Welsh wave farm to power 60,000 homes

Plans for a wave farm with the capacity to supply electricity to 60,000 homes came a step closer to realisation when the Welsh European Funding Office confirmed it will fund the first stage of the project on Tuesday.

The £5m of funding will be spent on the first “wave dragon” device to be deployed off the coast of West Wales in mid-2007, in time for the winter storms.

The project envisages a total of 11 machines floating 10km off the coast by 2010, channelling waves into reservoirs above sea level, and using their kinetic energy to generate electricity in much the same way as hydro-power plants. The electricity will then be fed it into the mainland grid via power cables connecting the machines to the shore.

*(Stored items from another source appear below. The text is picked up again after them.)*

r²SCAN+rVV10 run on Si(110) slab with H atoms on the remaining surface sites, band of the symmetric Si-Cl stretch of Cl bonded to Si (one mode per cell) at the reacting site after the step SiH2Cl2(g) → SiHCl2* + H* (at two bonded surface atoms (bare Ge and bare Ge)), 1.3 nm² cell (remark: the product may have lower forms) finished: vibrational frequency in the harmonic approximation = 517 cm-1, harmonic vibrational frequency upon H-to-D isotopic substitution = 508 cm-1
rev-vdW-DF2 run on amorphous SiO2 with 4.1 OH/nm², band of the wag of CH2 bonded to C and N (mixed with the umbrella of CH3 bonded to C; 2 modes per cell) at the reacting site before the step O-H* + O-Hf(NEtMe)3* → (O)2Hf(NEtMe)2* + HNEtMe (earlier: Hf(NEtMe)4 binds at O-H and loses NEtMe as HNEtMe), 1.5 nm² cell (remark: such values missed their lab check in r2SCAN+rVV10; one small patch, and a learned potential made the glass) finished: intensity-weighted mean harmonic frequency = 1335 cm-1
DFT-PBEsol run on β-Si3N4(0001) with NH2 and NH coverages of 6.0 and 6.0 nm⁻², band of the rock of NH2 bonded to N (mixed with the bend of NH bonded to Mo and N; one mode per cell) at the reacting site after the step N-MoF5* + N2H4 → N-MoF4(NHNH2)* + HF (earlier: MoF6 binds at N-H and loses F as HF; one surface proton had also moved), 1.5 nm² cell (remark: such values missed their lab check in r2SCAN+rVV10; the product may have lower forms) finished: vibrational frequency in the harmonic approximation = 1165 cm-1
rev-vdW-DF2 run on bare α-Al2O3(0001) slab, band of the antisymmetric deformation of CH3 bonded to Si (mixed with the antisymmetric deformation of CH3 bonded to N; 6 modes per cell) at the reacting site after the step SiMe3(NMe2) → SiMe3* + NMe2*, 1.4 nm² cell (remark: such values missed their lab check in r2SCAN+rVV10; the product may have lower forms) finished: intensity-weighted mean harmonic frequency = 1407 cm-1
r²SCAN+rVV10 run on hydroxylated (-111)-oriented monoclinic HfO2 surface with 2.3 × 10¹⁴ terminal and 2.3 × 10¹⁴ bridging OH per cm², band of the bend of OH bonded to two Hf (the 2nd highest in wavenumber of 4 such; one mode per cell) at the reacting site after the step O-H* + Hf(OMe)4 → O-Hf(OMe)3* + MeOH, 1.3 nm² cell (remark: such values missed their lab check in r2SCAN+rVV10; the product may have lower forms) finished: vibrational frequency in the harmonic approximation = 960 cm-1, harmonic vibrational frequency upon H-to-D isotopic substitution = 695 cm-1
DFT-r2SCAN run on 4H-SiC (P63mc), Si on C's site next to interstitial O, 4H polytype, charge 0, C1 symmetry, further mode above the host's phonon bands: the only one, largest on a C with 4 Si and 1 O as neighbours (remark: the structure changed as it relaxed) finished: vibrational frequency in the harmonic approximation = 1009 cm-1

First-principles data

Crystal  Case  Functional  Remark  Result
substrate-free ZrO2 film 6 cation layers thick, cut parallel to the (100) plane of the antipolar Pbca crystal  ε∥ = +3% (biaxial), both faces clean, (hkl) in the 10.1 × 5.3 × 5.1 Å setting  PBEsol on r2SCAN+rVV10 geometries  not checked against measurements; it may have no barrier to the lower form; only metastable  surface energy σ (mean of both faces, relative to the equally strained crystal) 1.53 J m-2; E − E_bulk(monoclinic P21/c, unstrained) 576.3 meV per cation; absolute electrostatic potential energy difference between the vacuum regions on either side of the slab 0.00 eV
unsupported 8-cation-layer HfO2 (-111) slab cleaved from the monoclinic P21/c phase  equilibrium in-plane lattice, per-area values based on the as-cut area, adsorbate-free  r2SCAN on r2SCAN+rVV10 geometries  not checked against measurements  surface energy σ (mean of both faces) 1.26 J m-2; excess energy over the monoclinic bulk crystal (space group P21/c) 213.5 meV per cation; absolute electrostatic potential energy difference between the vacuum regions on either side of the slab 0.00 eV
unsupported 5-cation-layer Hf0.5Zr0.5O2 (-111) slab cleaved from the monoclinic P21/c phase  Hf and Zr on alternating planes, each surface covered with 3 NH3 per 44 Å² cell  r2SCAN on r2SCAN+rVV10 geometries  not checked against measurements  surface energy σ (mean of both faces, relative to the crystal and free NH3 at 0 K) 0.24 J m-2; energy above the monoclinic bulk (space group P21/c), with NH3 referenced to the free molecule at 0 K 65.9 meV per cation; average adsorption energy E_ads per NH3 molecule, referenced to the clean slab (negative if favourable) -0.875 eV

“Once the design proves itself by surviving the winter, we will proceed with the full-scale project,” a spokesman for KP Renewables told edie.

The first machine will pave the way for what Wave Dragon chairman Hans Christian Sorensen described as “the UK’s first true wave power station.”

“It is a question of scale – these devices produce 7 megawatts of power each, while most others so far give an output measured in kilowatts. This will also give much better economies of scale and help to reduce costs,” the KP Renewables spokesman explained.

The project, which KP Renewables is running in conjunction with Wave Dragon Ltd, will next undergo an environmental impact assessment – although KP renewables believes the environmental impact is negligible.

UK electricity retailers are obliged to source an increasing portion of their supplies from renewables, with a target of 10.4% by 2010.

Wave and tidal power have substantial potential to contribute to the targets, the results of a major Carbon Trust study released last month show. The study found that wave and tidal power could supply 50 Terra-Watt Hours of electricity to the UK – corresponding to 20% of the UK’s total energy needs.